It’s a really big window. My soul depends on the sky I see thru it. It’s a challenge I could spend time on to meet everything I think matters to me. But I didn’t. I taped ugly black plastic yard bags to the window in my beautiful room. Anyone who knows me knows this is not my style. But, they were what I had on hand, offer privacy, block the hot sun, leave me the sky. And I can manage them with tape. Only a week, maybe two, I thought as I gazed across the street at the neighbors. ugh.
But the next day, pulling into the driveway, I noticed they don’t look as bad from the outside as they do inside. The reflection on the glass softens them. My spirits lifted. Not as bad as I thought. It’s not forever. Another layer I didn’t know I held let go.

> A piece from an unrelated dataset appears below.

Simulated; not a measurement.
{"formula": "BaNpS3", "space_group": "Pnma", "property": "electric field gradients and quadrupole couplings", "method": {"name": "r²SCAN+rVV10", "program": "dft", "known_error": "In our tests on 74 crystals, none a known magnet or with a U, 83 quadrupole couplings lay typically 10% from the measured ones, but small ones can be far off, and in four salts with nearly degenerate d orbitals Fe's Mössbauer splittings were mostly 1.6 to 3 times too large."}, "notes": ["The gradients are for atoms at rest. Vzz is the tensor's principal value of largest size. A coupling is the size of eQVzz/h, for the isotope's tabulated quadrupole moment Q (Stone, IAEA, INDC(NDS)-0833, 2021). A site's number counts its element's sites in the structure's order.", "Spin–orbit coupling is left out, which can move the gradients at and beside Np. In our tests it moved some heavy elements' by next to nothing, and Bi's in Bi₂Se₃ by over half.", "The gradients are those of the magnetic state, whose order, uneven filling of the orbitals or slight distortion can give a site a gradient or an asymmetry that the structure's symmetry forbids. Where it makes a site's atoms differ, the largest is given. An NQR line leaves out the hyperfine field of that order, which would split it.", "The remaining notes are on the crystal's structure and ground state.", "A partly filled 5f shell has several states in r²SCAN, and a calculation can end in one that is up to 0.1 eV per atom above the lowest, with another gap and another ranking of the magnetic orders.", "The ground state's moments on neptunium are the spins alone, without the orbital moments that spin–orbit coupling brings. The real moments on neptunium, and their order, may be quite different, or they may vanish.", "r²SCAN puts the filled 5f levels of neptunium too high and the empty ones too low, so the real gap may be much wider than r²SCAN's.", "With spin–orbit coupling a gap in r²SCAN+rVV10 is usually too narrow, so it needn't be nearer the real one than the gap without.", "r²SCAN+rVV10 can choose the wrong magnetic order, or give one to a crystal that really has none."], "caution": "Some of these results are doubtful; see the notes after them.", "structure": {"cell": {"a": 7.439, "b": 10.331, "c": 7.202}, "sites": [["Ba", "4c", 0.0594, 0.25, 0.4841], ["Np", "4a", 0, 0, 0], ["S", "4c", 0.4799, 0.25, 0.5866], ["S", "8d", 0.2034, 0.5456, 0.7018]], "relaxed_in": "r²SCAN+rVV10", "starting_structure": "a calculated one from the Alexandria database"}, "values": {"sites": {"Ba": {"Vzz_1e21_V_per_m2": -4.52, "asymmetry": 0.22, "isotope": "137Ba", "quadrupole_coupling_size_MHz": 25.8, "highest_NQR_line_MHz": 13.0}, "Np": {"Vzz_1e21_V_per_m2": null}, "S1": {"Vzz_1e21_V_per_m2": 0.22, "asymmetry": 0.36, "Vzz_axis": "at 82° to its shortest bond (to Np)", "isotope": "33S", "quadrupole_coupling_size_MHz": 0.375, "highest_NQR_line_MHz": 0.191}, "S2": {"Vzz_1e21_V_per_m2": 1.26, "asymmetry": 0.66, "Vzz_axis": "at 83° to its shortest bond (to Np)", "isotope": "33S", "quadrupole_coupling_size_MHz": 2.11, "highest_NQR_line_MHz": 1.13}}}, "ground_state": {"method": "r²SCAN+rVV10", "program": "dft", "energy_above_hull_meV_per_atom": 0, "magnetic_order": "ferromagnetic", "kind_of_order_is_decided_in_this_method": false}, "notes_on_the_results": {"notes": ["In 10²¹ V/m², Vzz comes out as −2.96 (asymmetry 0.87) at Np. That isn't given as a value, since the f shell may be partly filled, and this calculation can't be relied on for which of its orbitals are filled.", "By Löwdin's projections, S1's p orbital along the axis of Vzz holds 1.57 electrons, and the two across it 1.53 each on average; S2's p orbital along the axis of Vzz holds 1.57 electrons, and the two across it 1.53 each on average. These counts move charge from anions to cations, so they compare only between sites with like neighbours, and to about 0.03 electron. In our tests an imbalance of under 0.2 electron followed the gradient poorly.", "Where the asymmetry is near 1, Vzz's sign and axis say little.", "The remaining notes are on the crystal's structure and ground state.", "The crystal's relaxation began in space group C2/c with 20 atoms in the primitive cell, and ended within 0.03 Å of the higher symmetry of space group Pnma."]}, "run_times": {"this_property": ["r²SCAN+rVV10 single point with electric field gradients (40 atoms, 45 k-points, spin-polarised): 4.6 min on 16 vCPUs (AMD EPYC).", "r²SCAN+rVV10 single point (40 atoms, 45 k-points, spin-polarised): 8.8 min on 16 vCPUs (Intel Xeon).", "Together these used 3.6 vCPU-hours."]}}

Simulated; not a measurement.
{"formula": "BaCuSi2P3", "space_group": "P2_1/m", "property": "point defect", "of": {"defect": "Cu vacancy"}, "method": {"name": "HSE06 supercell at one k-point, with the atoms held where r²SCAN left them after a search in PBEsol, and corrected for its size", "program": "VASP 6.6.1, with our DFT code for the band gap and the permittivities, and pydefect 0.10.1 for the correction", "known_error": "This sort of defect wasn't checked systematically, but donors' levels deeper than 0.1 eV were 0.3 eV from measured ones on average, and anion vacancies' 0.5 eV."}, "notes": ["Charges from +3 to −1 were calculated, in a supercell of 56 atoms whose images lie 9.5 Å apart. There, at one mean-value k-point, away from Γ, VASP relaxed ten defect structures with PBEsol, and then, with r²SCAN, the best at each charge that the defect held. A relaxation stops, often at its first step in the second functional, once it is predicted to gain under 4 meV more in the first or 8 meV in the second, and that gain is counted. One that runs out of steps may have up to 50 meV left. The size correction (after Kumagai and Oba) uses a static permittivity of 13.0 to 17.2 by axis.", "A shallow level's depth isn't the hybrid's own, since the model takes its mass and permittivity from the study in r²SCAN."], "values": {"host_band_gap_eV": 1.14, "stable_charges": [0, -1], "transition_levels": [{"charges": "0/-1", "above_valence_band_eV": 0.03, "below_conduction_band_eV": 1.1, "kind": "shallow acceptor"}]}, "structure": {"cell": {"a": 4.56, "b": 10.198, "c": 6.97, "beta": 109.24}, "sites": [["Ba", "2e", 0.2207, 0.25, 0.0088], ["Cu", "2e", 0.4138, 0.25, 0.5973], ["Si", "4f", 0.231, 0.559, 0.5274], ["P", "2e", 0.9147, 0.25, 0.3685], ["P", "4f", 0.3785, 0.5539, 0.2467]], "relaxed_in": "r²SCAN", "starting_structure": "a calculated one from the Open Quantum Materials Database"}, "ground_state": {"method": "r²SCAN", "program": "our DFT code", "energy_above_hull_meV_per_atom": 8, "magnetic_order": "none"}, "notes_on_the_results": {"notes": ["VASP then ran HSE06 on two of the defect's structures and on the perfect cell, with the atoms held. Those are the states that were stable in r²SCAN or might become so, and the hybrid hasn't tested any other charge. The valence-band top is the perfect cell's highest level, moved by r²SCAN's step from its k-point to the true top, and the gap of 1.1 eV is HSE06's by our DFT code.", "As the Fermi level rises through the gap, the defect's charge goes from 0 to −1. (0/−1) is shallow: no deeper state of its hole was found, and a hydrogen-like model with a calculated band mass of 0.57 free-electron masses binds it by roughly 0.033 eV. No positive state was found to be stable in the gap.", "Counting from the valence-band top, the study from r²SCAN's energies, in the same gap, has (0/−1) shallow, about 0.033 eV from the valence-band top by a hydrogen-like model.", "At a charge of −1, its 3 nearest P (at first 2.32 Å away) move about 0.1 Å outwards.", "The remaining notes are on the crystal's structure and ground state.", "At its size, the gap in r²SCAN is typically 20 to 40% too narrow, by our tests, and can be under half the real one."]}, "run_times": {"this_property": ["Our DFT code, r²SCAN single point (14 atoms, 40 k-points): 11 s on 4 vCPUs (AMD EPYC).", "Our DFT code, HSE06 single point with band energies (14 atoms, 48 k-points, bands at 2 k-points): 2.7 min on 16 vCPUs (AMD EPYC).", "Our DFT code, r²SCAN single point with band energies (14 atoms, 81 k-points, bands at 4 k-points): 10 s on 4 vCPUs (AMD EPYC).", "Our DFT code, r²SCAN DFPT Γ-point phonons, permittivity and Born charges with their ground state (14 atoms, 90 k-points, further k-points of its own for the field's response): 2.5 min on 16 vCPUs (AMD EPYC).", "pydefect, finite-size charge corrections, 11 runs: 2 to 4 s each on 4 vCPUs, summing to 29 s.", "Its runs, timed or not, include those on the perfect crystal, and the semilocal search for the defect's structures."]}}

Friday my sister arrives with her 9-yr. old granddaughter I’ve never met. Here’s the thing. We’re extremely different – politics, language, worldview, lifestyle. We have history. I’ve only seen her once since 1993, when our father died. It was a short visit in a lobby at the Houston airport, on a short-but-long layover I had. I remember her toes most from that visit (another story). We do talk on occasion, tho. And I held space for her grief the morning her best friend of a husband died. We chatted up plans for her visit Friday, too.
But it feels like a time warp, this visit of hers. Like I’ve jumped to a loop on Life’s spiral that’s been spinning upward without me. I don’t know her. And it’s only one day. I’ll simply be present with open heart and mind. What we can do with everyone we meet. And yet, it’s not random. Not her. Not this visit.
Last week someone I haven’t talked to in 30 yrs. called, too. Our leaving was complicated, and hurtful. I lost one of my longtime best friends, her then husband, in the event. Our conversation was a wonderful catch-up filled with remembrances of how much we liked each other. She’s coming to visit, too. Boom. Two at once. I’m paying attention.
What I know, it’s time to allow myself to be bigger. And tho every thing that’s happened to me makes me who I am – every single thing I didn’t want to share, every relationship I let go, every gift given and received – each moment holds a choice. Like ugly black plastic bags to solve the problem for now or darn, I don’t have blinds or a pretty room. Where do I put my energy and how do I value my time. Like darn, I lost because I didn’t get done what I planned, or yea, own the moment because this here in front of me is what’s up and it moves me forward. Or like what details do I pay attention to.
The jumble in the picture above is a section of the dining room table that’s my desk. My past and relationships are in those items. The monkey on the tape dispenser, an Easter gift from my husband. The slab I use as a trivet, from a stop in some obscure rock shop in the desert on some road trip I once made. The little shells, found on a morning my sparkly grandson slept in the spare bedroom of our rented condo in Florida. I love their delicate and seemingly indestructible perfection. The Disney mug, from another time when he was with us. Drinking my morning tea from a “cup of magic’ vs. my current fav beautiful handmade mug what I need some days. The tiny fuzzy bear, from my son’s house after he left for China ten years ago. I don’t know it’s history, but it reminds me of his tender heart, and sometimes breaks my heart. The angel with the book, a gift I gave his first wife long before I wrote a word as a writer. She was a voracious reader. She left the angel when she took off, and when I found it, I realized it’s really mine. The flag with the bird, sent me by someone in my writing community I left in Asheville when I moved to Florida. I never saw her again, because she died.
I love the bird and its message ‘Believe.’ That bird reminds me who I am. Like the bamboo watercolor paint brush from Taiwan in the pen holder. And the purple glittered star with a furry feather collar on a glitter pen that wobbles, catches the gaze often. And what you can’t see, a painted ceramic dish that reminds me of my mother-in-law. Who she was, home & person. She and I were so different from one another, and we loved one another bigtime. Sometimes I think part of her love was that I fascinated her. Inexplicable to her. I know my love for her is inexplicable, and it runs deep.
Every one of these things on my desk hold could hold pain. And in this moment, I realize I subconsciously made choices, that the pain was the part of the stories I’d let go. That I’d embrace the true good heart of each relationship with others and to myself. I could’ve chose differently. And Yes, these things wouldn’t be on my desk if I had. But the point is I got ‘it’ without thinking. And these things and what they represent support me. And I can make conscious choices the same way. That’s the spiral I’m on now.
Another small journey. Getting to Wise.
A Writer’s Life.
Tell me. . .what parts of your stories do you hold on to?
I’ll tell you a secret. . .the challenges are still there for me, even knowing I got the message.